Carrie and I are bouncing across Mongolia in a very rugged Russian minivan whose design probably hasn’t changed since Soviet times. Ogi, our driver, has added a second fuel tank, some Buddhist religious devices and a lot of cigarette-lighter sockets for the convenience of passengers with the right adapters. I got out my computer because we’re now on a paved road, but that doesn’t make it smooth. Yesterday we spent many hours on dirt roads in the Hustai National Park. We saw some small wild horses, the ancestors of today’s horses, and we visited a field of stone monuments left by the Turks who occupied Mongolia before the time of Genghis Khan.

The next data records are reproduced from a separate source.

| Crystal | Space group | Theory | Remark | top zone-centre optical mode [cm-1] |
|---|---|---|---|---|
| AtF3 | Cmc21 | ML-r2SCAN+rVV10 | without LO-TO splitting | 527 |
| cubic O4 Pa1 Sm1 | Fd-3m | ML-DFT-HSE06 | without LO-TO splitting | 635 |
| trigonal Cd2 K1 Te4 Y1 | P-3m1 | ML-r2SCAN+rVV10 | without LO-TO splitting | 189 |
| MnGa2SiAs4 | I-42m | ML-r2SCANh | without LO-TO splitting | 392 |
| triclinic Cs2 K1 O8 Rb3 Ta2 | P1 | ML-PBE0 | without LO-TO splitting | 863 |
| MnAlO3 | P-1 | ML-r2SCAN+U | without LO-TO splitting | 744 |
| triclinic Bi1 Ca3 U4 | P1 | ML-DFT-r2SCAN | without LO-TO splitting | 178 |
| Ag2Nb4O11 | Cc | ML-DFT-r2SCAN | without LO-TO splitting | 918 |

Neural-network predictions for real and hypothetical materials

| Crystal | Symmetry | System | Theory | Ionization energy [eV] |
|---|---|---|---|---|
| Cd2VMg3Ca6O16 (102) surface | I-4 | from the bulk band edges | ML-r²SCAN+U | 5.23 |
| Sc2Si3O9 (001) surface | P-1 | from the bulk band edges | ML-hybrid DFT (HSE06) | 8.78 |
| CH3O4PZn (10-14) surface | R-3 | from the bulk band edges | ML-DFT (r2SCAN) | 7.46 |
| BRhO3 (01-12) surface | R-3 | from the bulk band edges | ML-DFT (r2SCAN) | 6.10 |
| MgBiCsSe3 (010) surface | Cmcm | from the bulk band edges | ML-DFT (r2SCAN) | 3.36 |
| LaSbTe (010) surface | Pnma | from the bulk band edges | ML-r²SCAN+rVV10 | 4.49 |
| Zr2N2Se (0001) surface | P-3m1 | from the bulk band edges | ML-hybrid DFT (HSE06) | 6.41 |
| Na4TeO5 (-111) surface | P-1 | from the bulk band edges | ML-DFT (r2SCAN) | 5.31 |
| Sn3Zn2O8 (21-30) surface | P63mc | from the bulk band edges | ML-hybrid DFT (HSE06) | 7.95 |
| Cd3Zn2Ge6Se16S4 (10-1) surface | Cc | from the bulk band edges | ML-hybrid DFT (HSE06) | 6.41 |
| Mg2Ba3Si2N6 (110) surface | C2/c | from the bulk band edges | ML-hybrid DFT (HSE06) | 2.51 |
| Y3AsO6 (100) surface | Cmc21 | from the bulk band edges | ML-DFT (r2SCAN) | 4.47 |
| LaNpCl6 | P-6 | (11-20) surface, from the bulk band edges | ML-r²SCAN+rVV10 | 6.20 |
| SrGeOS2 (011) surface | P212121 | from the bulk band edges | ML-hybrid DFT (HSE06) | 6.29 |
| GaGe2BiO7 | R-3m | (10-14) surface, from the bulk band edges | ML-DFT (r2SCAN) | 7.27 |
| ZnBe2MgS4 (102) surface | I-42m | from the bulk band edges | ML-r²SCAN+rVV10 | 6.50 |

Learned estimates of DFT results for known or invented materials (not calculations)

TeMgSe4 in C2/m; ML-r²SCAN+rVV10; predicted VBM–CBM gap 0.0 eV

ML estimates for materials that may not exist

ML-r2SCAN+rVV10 with HSE06 band edges gives monolayer BiOI contacted by TiTe$_2$ (remark: this method failed a lab check) an electron injection barrier of 0.18 eV.

ML-r2SCAN predicts that TiCoFeRh [Pmmm] has a plasma frequency ω$_p$ of 4.44 eV.

ML-r2SCAN predicts that tetragonal Nd$_6$GdPt$_6$O$_{21}$ [P4/nmm] has a ΔE$_f$ of -2.26 eV/atom.

ML-r2SCAN gives TaW2B2N [Amm2] a room-temperature resistivity of 23.3 μΩ-cm.

ML-r2SCAN gives non-crystalline Se$_{69}$Ge$_{17}$As$_{14}$ (remark: a learned potential made the glass) an ε$_s$ of 8.6.

ML-r2SCAN, quasi-harmonic to first order gives cubic Na$_2$O [Fm-3m] a r2SCAN-calculated average linear thermal expansivity at T = 300 K of 25.0 ×10⁻⁶ K⁻¹.

ML-r2SCAN+rVV10 gives Sr6Bi3P [P21/c] (at 300 K) a lattice thermal conductivity κ$_{pure}$ of isotopically pure material of 0.54 W/(m K).

ML-r2SCAN+rVV10 with HSE06 band edges predicts that NaInS$_2$ (10-11) (R-3m) covered by MgBr$_2$ (0001) (P-3m1) has an E$_v$(MgBr$_2$) - E$_v$(NaInS$_2$) of -2.10 eV.

ML-HSE06+SOC gives a Ga$_{0.75}$Al$_{0.25}$Sb/InSb heterostructure, strained to InP (001) (remark: this method failed a lab check) an E$_c$(InSb) - E$_c$(Al$_{0.25}$Ga$_{0.75}$Sb) of -0.54 eV.

ML-r2SCAN predicts that the SbSr/amorphous ZrO$_2$ interface, interfacial oxygen 7 nm⁻² (remark: a learned potential made the glass; this method failed a lab check) has an effective work function of 4.19 eV.

ML-r2SCAN predicts that Sc2Ir3Lu9 [C2] has an estimated bandgap of 0.00 eV.

ML-r2SCAN+rVV10 predicts that hexagonal ZrNiSb [P6$_3$/mmc] has a ΔE$_f$ of -0.67 eV/atom.

ML-r2SCAN+rVV10 gives amorphous La63Si37 oxide (remark: a learned potential made the glass) a formation energy of -3.53 eV/atom.

ML-r2SCAN+rVV10 gives orthorhombic C$_{12}$H$_{12}$NaO$_{12}$Sm [C222$_1$] a hole mass of 3.3 m₀.

ML-r2SCAN gives Mg2Sc5Zn5In2Au4 [P4mm] a bulk modulus of 88 GPa.

ML-r2SCAN gives tetragonal Mn$_2$RuCo (112) [I-4m2] a surface energy γ of 2.08 J/m^2.

ML-HSE06 gives amorphous Ge40As14Te28Se18 (remark: a learned potential made the glass) an estimated band gap (tail states excluded) of 1.43 eV.

ML-HSE06+SOC predicts that an In$_{0.3125}$Al$_{0.25}$Ga$_{0.4375}$As/CdS heterostructure, strained to GaAs (001) (remark: this method failed a lab check) has an E$_v$(In$_{0.3125}$Al$_{0.25}$Ga$_{0.4375}$As) - E$_v$(CdS) of 1.35 eV.

ML-r2SCAN gives orthorhombic CaPd$_5$Ga$_7$ [Imm2] a plasma frequency ω$_p$ of 3.75 eV.

ML-r2SCAN gives rhombohedral Tl$_2$SrGe$_2$O$_8$ [R-3m] a bulk modulus of 100 GPa.

ML-r2SCAN predicts that the TaAl/amorphous Al$_2$O$_3$ interface (remark: a learned potential made the glass; this method failed a lab check) has an effective work function of 3.80 eV.

ML-r2SCAN on a learned potential's paths predicts that Co migration by the vacancy mechanism in Sr2FeCo7Au10 [P-6m2] (path: the easiest) has a diffusion barrier of 1.16 eV.

ML-r2SCAN+rVV10 gives triclinic K$_4$CeY$_3$S$_8$ [P1] (remark: without LO-TO splitting) a highest Γ-point phonon frequency of 286 cm-1.

ML-DD-RSH-CAM gives a Ga-on-Cd substitution (GaCd) in tetragonal MgCdSe$_2$ [P-4m2] (remark: further charges may be stable) a (0/1+) donor level above the valence band of 3.13 eV.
ML-r²SCAN0 gives monoclinic Hf2Na2Se5 [#12] (remark: without LO-TO splitting) a highest Γ-point phonon frequency of 241 cm-1.

ML-r²SCAN+rVV10 gives tetragonal FeMnS2 [#115] (remark: without LO-TO splitting) a highest Γ-point phonon frequency of 320 cm-1.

These interesting details were the things of guidebooks but we experienced much more. Fragrances, for example. We walked on aromatic herbs that perfumed the air as we traveled, and we slept in a ger breathing the aroma of the horse-milk yogurt brewing at the foot of my bed. We picnicked in a sunny field with mountains ahead of us, cashmere goats and Turkish relics to one side and tree-dappled foothills to the other. Many people brightened our day: Meg, the guide; her precocious and enthusiastic five-year-old daughter Termulin; Ogi the driver and even the most-amazing Altaa, who owns the ger and maintains a Buddhist temple originally built by her ancestors, destroyed by the Soviets and restored by her mother.
We hiked up this morning to visit the ruins of many other Buddhist temples in the hills behind the ger where we slept. Persecution drove Buddhists farther and farther into the hills, and when they got driven out their temples began to decay. Near one temple, we found a bush particularly filled with the delicious little red berries we started sampling yesterday. We feasted on them until Meg reminded us that we still had places to go and things to see. That’s why I’m writing in the car. I don’t expect to have much down time, and I’ll want to be on my feet in this beautiful land as much as possible once we stop.
The last time we stopped, Meg gave us camel rides. I’d heard stories about camels being cantankerous creatures, but ours cooperated nicely. They got down onto their knees so we could mount, and then stood up gracefully to walk. We sat on blankets between the humps, cushioned by the camels’ thick and rich fur. I wove the fingers of my left hand into the oily wool on my camel’s front hump, and rested my other hand on the smoother hairs of her flank.
Now we’re approaching a monastery. A young monk in red robes runs towards us on the road. It’s time to get out.